The dominant unidirectional flow of power and deterministic supply and demand in the past made it possible to measure, monitor, and control the grid primarily at the extremities i.e. substations via Intelligent Electronics Devices (IEDs) and at delivery points via occasional data pulls from meters and controls from discrete points along the feeder back-bone. This is no longer the case when electric utilities need to embrace DER technologies and integrate them into their planning and operations through a DER management solution (DERMS). With the decades-old engineering assumptions and models being challenged everyday by the new forms of generation and consumption, electric utilities are increasingly finding it compelling to invest in the new wave of digitalization and move towards creating an enabling platform for plug-and-play energy production and consumption. While that may be years away from being the new norm and business model and won’t happen overnight, the steppingstone to move up in the digital journey include new ways to optimize operation and maintenance costs and do more with less everyday.
Commonly referred to as the “digital S-curve”, it represents the different milestones in achieving the full spectrum of digitalization benefits and if we look at the state of digitalization across the board, it’s not a uniform distribution. Rather, we see the bulk of the market getting started with covering the gaps or augmenting the current coverage for measurement and control between the network extremities by instrumenting branches, laterals, and low-voltage networks and connecting them to the cloud. To that end, intelligent line sensors and other IoT devices are increasingly used in transmission and distribution systems to enhance system observability and controllability along the line of the old adage “you cannot control what you cannot measure”. Compared to their traditional counterparts with local annunciation and single-purpose design, these multi-functional IoT devices feature advanced capabilities that not only cover the traditional reliability use cases such as SAIDI and SAIFI improvements but more importantly they help set the stage for the next wave of digitalization with high fidelity GPS precision time synchronization across the entire coverage area. Together with the operational technologies in the control room, this level of time and space precision in new digital data present an unprecedented opportunities for grid modernization and management of DERs, shedding light to system dynamics and emerging conditions that have not been observed at this scale in the past.

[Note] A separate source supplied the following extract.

HISS run on an O vacancy near the interface of amorphous Al2O3 on bixbyite In2O3(001), 2.4 Å into the bixbyite In2O3 from interface 1 (remark: one site in one model; shallow levels aren't counted) finished: stable charge state with the Fermi level at the valence band maximum of bixbyite In2O3 = 2 e, thermodynamically stable charge state q at EF = Ec of bixbyite In2O3 = 0.00 e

True to their promise, these sensors are equipped with on-board compute, storage, and communications making them an ideal fit for utility IoT applications at the edge of the grid. The sensors distributed across the system benefit from GPS precision timestamping and synchronization in microseconds. Featuring relatively high sampling frequencies, these IoT devices produce high fidelity signals that provide new ways to measure and characterize system behavior during steady-state and transient conditions. Measurements from multiple sensors can further be aggregated in a centralized computer system or a field gateway powering system level applications such as outage and asset management.
With the aforementioned, it is probably clear to think of intelligent sensors and advanced analytics as key enablers for business transformation and digitalization. This is however the first important step. More data without an end-to-end domain-based analytics and integration is only going to exacerbate the data deluge situation that many early adopters consider as a significant hurdle in realizing the full value of IoT investments. Coupled with enterprise level analytics and integration, the data become a new digital asset fueling the insights and actionable knowledge that ultimately contribute to better business outcomes. The Intelligent Sensing, Control, and Analysis Network or ISCAN concept encapsulates all of the prerequisites to make this happen.